Iraqi army soldiers backed by Shia fighters are tightening the noose around the ISIL-held city of Tikrit, located on the Tigris River in the east.
On Wednesday, the forces advanced towards the city, which fell to ISIL following their lightning advance into Iraq from Syria in June 2014.
The army’s operation to liberate the city is being conducted from five directions so the Takfiris can neither escape nor strengthen their defenses via sending reinforcement.
According to Iraqi media, a number of villages and oilfields near the city, which is the birthplace of Iraqi former dictator Saddam Hussein, have been retaken.
Reports said that the Ajil and Alas oilfields were recaptured along with the nearby village of al-Maibdi, situated on the road between Tikrit and Kirkuk.
Since the operation began on Monday, some 30,000 forces have been approaching the city with air support from Iraqi jets and helicopters.

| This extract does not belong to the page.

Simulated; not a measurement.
{"formula": "Ni(O2)2F2", "space_group": "Pca2_1", "property": "Bader charges", "method": {"name": "r²SCAN+rVV10, with Bader's analysis of the density", "program": "our DFT code", "known_error": "In our tests on over 100 crystals, our DFT code's and VASP's mean charges of an element differed by 0.01 e in the median, and by about 0.3 e at most, in perchlorates, where our DFT code's match a calculation with all the electrons."}, "notes": ["Sites are numbered by element in the order of the structure's list, and are given only where an element's atoms differ by 0.05 e or more.", "A Bader charge is not an oxidation state: in a salt it's usually smaller, and in an alloy it also counts how the atoms share the space.", "Our own script averages the atoms' charges, and gives any maximum of the density on a bond between two like atoms of a non-metal or metalloid to those atoms.", "The remaining notes are on the crystal's structure and ground state.", "Without a U, the gap in r²SCAN+rVV10 of a compound with moments on an open d shell can be several times too narrow.", "r²SCAN+rVV10 can choose the wrong magnetic order, or give one to a crystal that really has none."], "caution": "The crystal's structure or ground state is in some doubt; see the notes after the results.", "structure": {"cell": {"a": 14.265, "b": 4.8, "c": 5.22}, "sites": [["Ni", "4a", 0.205, 0.3173, 0], ["O", "4a", 0.0512, 0.4846, 0.3078], ["O", "4a", 0.1098, 0.5766, 0.1616], ["O", "4a", 0.095, 1.0738, 0.8875], ["O", "4a", 0.081, 1.0071, 0.6669], ["F", "4a", 0.207, 0.0994, 0.3037], ["F", "4a", 0.1981, 0.5219, 0.6872]], "relaxed_in": "r²SCAN+rVV10", "starting_structure": "a calculated one from the Alexandria database"}, "values": {"mean_charges_e": {"Ni": 1.49, "O": -0.03, "F": -0.69}, "charges_of_unlike_sites_e": {"O1": 0.02, "O2": -0.09, "O3": -0.11, "O4": 0.07}, "mean_basin_volumes_Å3": {"Ni": 8.2, "O": 13.2, "F": 14.2}}, "ground_state": {"method": "r²SCAN+rVV10", "program": "our DFT code", "energy_above_hull_meV_per_atom": 131, "magnetic_order": "antiferromagnetic"}, "notes_on_the_results": {"notes": ["The remaining notes are on the crystal's structure and ground state.", "The crystal's relaxation moved far from the starting structure."]}, "run_times": {"this_property": ["Our DFT code, r²SCAN+rVV10 single point with Bader charges (56 atoms, 60 k-points, spin-polarised): 4.6 min on 16 vCPUs (AMD EPYC)."]}}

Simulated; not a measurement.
{"formula": "MnCu4Au", "space_group": "F-43m", "property": "plasma frequency and Fermi velocity", "method": {"name": "r²SCAN", "program": "The DFT code and BoltzTraP2 26.3.1", "known_error": "In our tests on 28 metals, its plasma frequencies missed the measured ones by 13% in the median and were mostly too high, most of all in the magnets Fe and FeSn, at 1.7 and 2.6 times the measured."}, "notes": ["BoltzTraP2 interpolated the bands from 1125 irreducible k-points. The sums over the Fermi surface are at 300 K, without spin–orbit coupling, averaged over magnetic domains. The plasma frequency is Drude's, unscreened. All electrons are taken to have one mean free path λ, which isn't calculated. Correlations that make electrons heavier are left out.", "These are the figures of the magnetic order that is given, and can change much with that order.", "The remaining notes are on the crystal's structure and ground state.", "r²SCAN can give a metal moments that are too large, or that the real one lacks, and can choose the wrong order."], "caution": "The crystal's structure or ground state is in some doubt; see the notes after the results.", "values": {"plasma_frequency_eV": 4.14, "rms_fermi_velocity_1e5_m_per_s": 4.78, "resistivity_times_mean_free_path_1e-16_ohm_m2": 15.1}, "structure": {"cell": {"a": 6.818}, "sites": [["Mn", "4a", 0, 0, 0], ["Cu", "16e", 0.6251, 0.6251, 0.6251], ["Au", "4c", 0.25, 0.25, 0.25]], "relaxed_in": "r²SCAN", "starting_structure": "a calculated one from the Alexandria database"}, "ground_state": {"method": "r²SCAN", "program": "dft", "energy_above_hull_meV_per_atom": 58, "magnetic_order": "antiferromagnetic"}, "notes_on_the_results": {"notes": ["On their own k-mesh, these sums have 0.38 states per eV and atom at the Fermi level.", "The remaining notes are on the crystal's structure and ground state.", "In its magnetic order, a distortion strains the crystal by up to 0.2% and shifts atoms by up to 0.03 Å, which is averaged out in the structure that is given."]}, "run_times": {"this_property": ["r²SCAN single point with band energies, 20 runs (24 atoms, 432 k-points, spin-polarised): from 65 s (bands at 40 k-points) to 6.2 min (bands at 187 k-points) on 16 vCPUs, summing to 73 min.", "BoltzTraP2, band interpolation and Boltzmann transport, 5 runs (24 atoms, 20 bands): from 6 s (40 irreducible k-points) to 14 s (1,125 irreducible k-points) on 4 vCPUs, summing to 49 s.", "Together these used 20 vCPU-hours."]}}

The soldiers are opting for an ISIL stronghold called al-Dour, a small town some 19 kilometers (12 miles) away from Tikrit, which has already been encircled and awaits an offensive.

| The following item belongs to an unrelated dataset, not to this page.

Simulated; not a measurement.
{"formula": "NiPdTe3", "space_group": "Cmc2_1", "property": "orbital make-up of the electronic states", "method": {"name": "r²SCAN, with Löwdin's projections of the states", "program": "our DFT code", "known_error": "In our tests on 61 crystals, our DFT code and VASP agreed within 0.05 eV on a centre and 1 point on a share nine times in ten, but another choice of orbitals often changes a share by 10 to 60% of itself, and typically moves a centre by 0.1 eV, or by 0.3 for an early metal's d and 0.7 for a metal's p."}, "notes": ["Our DFT code projects the states on free atoms' orbitals, made orthogonal by Löwdin's method, and our own script averages over energy, so counts and shares are approximate.", "A shell's centre is the mean energy of the middle 80% of its filled states, over all its element's atoms, and its marks are the means around their 10% and 90% points. Its count includes its share of the bonds, so a formally empty shell has one too.", "Energies are from the Fermi level, and states are counted down to −12 eV, or −17 for Te 5s and Te 5p. A shell may have gaps between its marks, so its centre is a mean and needn't be a level. Weight in a distant band can pull a mark far out, and the centre too.", "Densities of states are of both spins, and are converged to about 5%, except beside narrow peaks and in dips. Those at the Fermi level are averaged over about 0.1 eV, so beside a steep edge they take in its tail.", "The rest of the states lies in shells that aren't named, such as most elements' outer s, or in no orbital, as between the atoms. Most metals' empty p shells aren't projected on, so their neighbours' counts and shares take in part of that weight.", "These states are calculated without spin–orbit coupling, which would split Te 5p."], "structure": {"cell": {"a": 3.958, "b": 20.656, "c": 5.528}, "sites": [["Ni", "4a", 0, 0.1743, 0], ["Pd", "4a", 0, 0.4843, 0.0062], ["Te", "4a", 0, 0.0589, 0.8009], ["Te", "4a", 0, 0.2866, 0.2195], ["Te", "4a", 0, 0.3696, 0.7663]], "relaxed_in": "r²SCAN", "starting_structure": "a calculated one from the Alexandria database"}, "values": {"filled_shells": {"Ni 3d": {"electrons_per_atom": 8.8, "centre_eV": -2.31, "lower_mark_eV": -3.8, "upper_mark_eV": -1.0}, "Pd 4d": {"electrons_per_atom": 9.2, "centre_eV": -3.39, "lower_mark_eV": -5.3, "upper_mark_eV": -1.6}, "Te 5s": {"electrons_per_atom": 1.9, "centre_eV": -12.0, "lower_mark_eV": -13.3, "upper_mark_eV": -7.0}, "Te 5p": {"electrons_per_atom": 4.2, "centre_eV": -3.89, "lower_mark_eV": -6.2, "upper_mark_eV": -1.0}}, "states_at_the_fermi_level_per_eV_per_atom": 0.52, "mean_states_per_eV_per_atom_in_ranges_from_the_fermi_level": {"−1.5 to 0 eV": 0.54, "−0.3 to 0 eV": 0.54, "0 to 0.3 eV": 0.64, "0 to 1.5 eV": 0.66}, "shares_at_the_fermi_level_percent": {"Te 5p": 54, "Ni 3d": 25, "Pd 4d": 13, "Te 5s": 4, "the rest": 4}, "states_at_the_fermi_level_per_eV_per_atom_of_its_element": {"Ni 3d": 0.65, "Pd 4d": 0.32, "Te 5s": 0.034, "Te 5p": 0.47}}, "ground_state": {"method": "r²SCAN", "program": "our DFT code", "energy_above_hull_meV_per_atom": 46, "magnetic_order": "none"}, "notes_on_the_results": {"notes": ["Within 1.5 eV of the Fermi level the density of states, per eV and atom and averaged over about 0.1 eV, is highest (0.77) at the upper end of that range. Within 1.5 eV of the Fermi level it is lowest (0.39) at −0.95 eV."]}, "run_times": {"this_property": ["Our DFT code, r²SCAN single point with density of states (10 atoms, 567 k-points, 3,468-point k-mesh for the density of states): 2.0 min on 16 vCPUs (AMD EPYC)."]}}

The Iraqi state television said the militants set fire on an oil pipeline before they withdrew from Tal Kasiba, a village in the east of Tikrit, the provincial capital of Salahuddin province.

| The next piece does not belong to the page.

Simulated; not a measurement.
{"formula": "Ti2NbIr", "space_group": "P4_2/mmc", "property": "plasma frequency and Fermi velocity", "method": {"name": "r²SCAN", "program": "The DFT code and BoltzTraP2 26.3.1", "known_error": "In our tests on 28 metals, its plasma frequencies missed the measured ones by 13% in the median and were mostly too high, most of all in the magnets Fe and FeSn, at 1.7 and 2.6 times the measured."}, "notes": ["BoltzTraP2 interpolated the bands from 700 irreducible k-points. The sums over the Fermi surface are at 300 K, without spin–orbit coupling. The plasma frequency is Drude's, unscreened. All electrons are taken to have one mean free path λ, which isn't calculated. Correlations that make electrons heavier are left out.", "These are the figures of the magnetic order that is given, and can change much with that order."], "caution": "The crystal's structure or ground state is in some doubt; see the notes after the results.", "structure": {"cell": {"a": 5.071, "c": 5.02}, "sites": [["Ti", "4j", 0.2492, 0, 0], ["Nb", "2f", 0.5, 0.5, 0.25], ["Ir", "2c", 0, 0.5, 0]], "relaxed_in": "r²SCAN", "starting_structure": "a calculated one from the Open Quantum Materials Database"}, "values": {"plasma_frequency_eV": 4.01, "rms_fermi_velocity_1e5_m_per_s": 3.74, "resistivity_times_mean_free_path_1e-16_ohm_m2": 12.0, "lowest_plasma_frequency_eV": 3.61, "highest_plasma_frequency_eV": 4.2, "resistivity_times_mean_free_path_along_best_axis_1e-16_ohm_m2": 11.1, "resistivity_times_mean_free_path_along_worst_axis_1e-16_ohm_m2": 14.6}, "ground_state": {"method": "r²SCAN", "program": "dft", "energy_above_hull_meV_per_atom": 0, "magnetic_order": "antiferromagnetic", "kind_of_order_is_decided_in_this_method": false}, "notes_on_the_results": {"notes": ["The plasma frequency is 4.20 eV in the ab plane and 3.61 along c, with a root mean square of 4.01. On their own k-mesh, these sums have 0.71 states per eV and atom at the Fermi level.", "The resistivity times λ is 11.1 × 10⁻¹⁶ Ω m² in the ab plane and 14.6 along c, with a harmonic mean of 12.0.", "The remaining notes are on the crystal's structure and ground state.", "The magnetic order is undecided, since the lowest states are too close to rank with confidence. DFT often gives a metal weak moments that the real one lacks, so this one's may not be real."]}, "run_times": {"this_property": ["r²SCAN single point with band energies, 5 runs (8 atoms, 686 k-points, spin-polarised): from 15 s (bands at 112 k-points) to 37 s (bands at 320 k-points) on 16 vCPUs (AMD EPYC), summing to 2.1 min.", "BoltzTraP2, band interpolation and Boltzmann transport, 3 runs (8 atoms, 18 bands): from 7 s (112 irreducible k-points) to 11 s (700 irreducible k-points) on 4 vCPUs (AMD EPYC), summing to 26 s.", "Together these used 35 vCPU-minutes."]}}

Meanwhile, ISIL released some propaganda images of the terrorists’ vehicles and weapons, which they alleged were part of reinforcement in the province.
Lieutenant General Abdul Amir al-Zaidi told AFP earlier that the operation was focused on stopping more ISIL attacks and cutting their supply line.
The next step would be to “surround the towns completely, suffocate them and then pounce,” he noted, adding that the militants had planted roadside bombs and were using sniper fire to slow the advance.
Civilians ISIL human shield
Meanwhile, rights group Human Rights Watch warned about ISIL’s possible use of civilians as human shields.
“All commanders in Tikrit need to make sure that their forces protect civilians and allow them to flee the combat zone,” said Joe Stork, the group’s deputy Middle East and North Africa director.
The crisis in Iraq escalated after the ISIL terrorists took control of Mosul on June 10, which was followed by the fall of Tikrit, located 140 kilometers (87 miles) northwest of the capital Baghdad.
Ever since, the terrorists have resorted to atrocious crimes against the Iraqis in an attempt to breed fear amongst the nation and recruit more forces from around the globe.